I have been performing at a low level recently, and then I had a great session with my coach yesterday, and realized a few things.

 
I was procrastinating, but I wasn’t taking time to examine why I was procrastinating, because I was so busy trying to force myself to work!  I should have taken an hour to examine my thoughts towards the work that’s on my plate right now; which I did yesterday and today.
 
My coach let me know that she spends at least 30 minutes every morning examining her thoughts and getting psyched up, before she starts working.  And here’s the key point: it’s not the same thing every morning.  It’s not a routine or a static mantra.  It’s different every day.  She often starts with doing some writing, to get her thoughts down on paper, and aims to finish by creating an affirmation statement for the day: a battle cry, a declaration of what she intends to accomplish, and why it’s personally important to her.
 
Does 30 minutes seem like a long time to invest, every morning?  Her experience is that the investment more than pays for itself every day, in terms of increased productivity, and maintaining laser-like focus on what’s really important.  I’ve heard this from other productivity experts, too.  Time spent at the beginning of the day, on goals, on preparing one’s frame of mind, is more than repaid: you’ll work smarter and more efficiently.
 
I think this method makes a lot of sense.  Previously, I had developed some static statements that I was reviewing every morning, but they gradually lost their “power” to motivate me.  I think the key is that motivation is a fluid thing, and you have to re-discover your enthusiasm every day.  This approach also has the advantage that you can discover and root out whatever blocks may be driving you to procrastinate at the moment.  Do it in a notebook or blog or never-ending Word document.  Highlight your daily affirmations /battle cries, which will certainly make good reading in the future.
 
-Johnny 0.

Looking for a way to motivate myself to work out regularly.  Happened upon the theory that extrinsic rewards actually demotivate over time, but intrinsic rewards are motivators.  Example given: the reward for students to learn how to use a library catalog, is that they find the books or info they want – this is an intrinsic reward, as it is a natural consequence to the action.  An extrinsic reward would be “learn how to use the library catalog, and I’ll take you out for ice cream.”  The next time you want them to learn something, they will be demotivated unless you offer ice cream.  Even with the ice cream, they might feel demotivated; they don’t want to learn, they just want the ice cream.

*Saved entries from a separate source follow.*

DFT results

1. NaMnZr2F11 (space group C2/m): r2SCAN+U electron effective mass 6.30 m_e
2. AgCuBrCl2 (space group P-1): r2SCAN+rVV10 electron effective mass 16.00 m_e
3. Rb2Mn3S4 (space group Ibam): r2SCAN+rVV10 electron effective mass 5.20 m_e
4. K3Ag3CdBr8 (space group R-3m): r2SCAN+rVV10 electron effective mass 0.37 m_e
5. MoF5 (space group C2/m): r2SCAN+U+rVV10 electron effective mass 20.00 m_e
6. NiTeO4 (space group P21/c): r2SCAN+U electron effective mass 0.43 m_e
7. C7H5FO2 (space group P21/c): r2SCAN+rVV10 electron effective mass 3.50 m_e
8. Li2MnZrS4 (space group P2/m): DFT (r2SCAN) electron effective mass 0.57 m_e
9. Tl5Te2Br (space group I4/mcm): r2SCAN+rVV10 electron effective mass 0.24 m_e
10. MnWO3Cl2 (space group Cmcm): r2SCAN+U electron effective mass 1.60 m_e
11. Sr2SnO2Se2 (space group C2/m): DFT (r2SCAN) electron effective mass 1.10 m_e
12. anatase HfO2: DFT (r2SCAN) electron effective mass 0.64 m_e
13. Sb3AsS6 (space group Pmc21): r2SCAN+rVV10 electron effective mass 0.46 m_e
14. Fr3AlH6 (space group Fm-3m): DFT (r2SCAN) electron effective mass 0.40 m_e
15. FrGdZnTe3 (space group Cmcm): r2SCAN+rVV10 electron effective mass 1.60 m_e
16. C9H11Cl2NO2 (space group C2/m): r2SCAN+rVV10 electron effective mass 6.80 m_e
17. C19H18FNO (space group P21): r2SCAN+rVV10 electron effective mass 21.00 m_e
18. CsRbHgBr4 (space group P21/m): r2SCAN+rVV10 electron effective mass 0.53 m_e
19. CsSi3As3 (space group Pbam): r2SCAN+rVV10 electron effective mass 0.39 m_e
20. BaLaZnNbO6 (space group P1): DFT (r2SCAN) electron effective mass 2.80 m_e
21. C16H20Cl2N4O4 (space group C2): r2SCAN+rVV10 electron effective mass 3.90 m_e
22. KSeCN (space group P21/c): r2SCAN+rVV10 electron effective mass 0.93 m_e
23. CsAg2VO4 (space group I-42m): DFT (r2SCAN) electron effective mass 0.90 m_e
24. hexagonal LiZnSb: DFT (r2SCAN) electron effective mass 0.29 m_e
25. AlCrV2O6 (space group R3): r2SCAN+U electron effective mass 4.00 m_e
26. Cs2RbWF6 (space group Fm-3m): r2SCAN+U electron effective mass 0.47 m_e
27. CsLiRe2O8 (space group P-3m1): DFT (r2SCAN) electron effective mass 7.90 m_e
28. KInBr3 (space group P-3): r2SCAN+rVV10 electron effective mass 0.91 m_e
29. TbB3O6 (space group C2/c): DFT (r2SCAN) electron effective mass 2.20 m_e
30. Pb2VO2F5 (space group P-1): DFT (r2SCAN) electron effective mass 6.20 m_e
31. CaTe (space group P63/mmc): r2SCAN+rVV10 electron effective mass 0.43 m_e
32. SrHf(PO4)2 (space group P-3): DFT (r2SCAN) electron effective mass 1.10 m_e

This gave me an idea.  If I want to encourage myself to work out three times per week, then I could reward myself extrinsically, e.g. every week that I do 3 full work-outs, I give myself a reward, like a movie night or something.  That’s an extrinsic reward.  But what if I desired the effects of working out regularly?  Attach a reward to some outcome of working out, e.g. when I can do ten chin-ups and run 2.5km in 15 minutes, then I can take the whole family out to the movies.  Then, the rewards for working out three times per week are intrinsic: I get the fitness I need in order to achieve the extrinsic reward.  In the library example, it would be like rewarding students for answering a list of questions by finding the answers in the library; learning to use the catalog is a necessary (and rewarding) step to answering those questions.

So, remote the reward by one step, to achieve intrinsic motivation.  That’s my hypothesis.

-Johnny

Couple of good articles on the power of focus, the nature of motivation, and the importance of regular breaks:

Stop Being So Damn Productive

With mental tasks, productivity doesn’t increase linearly with time worked. Every hour spent working hard is a tax on the next hour you want to spend working hard. And so on until you can spend hours, even days, working without achieving.

Remember the quote “You speak a lot, but you don’t say much”? Same goes for working a lot.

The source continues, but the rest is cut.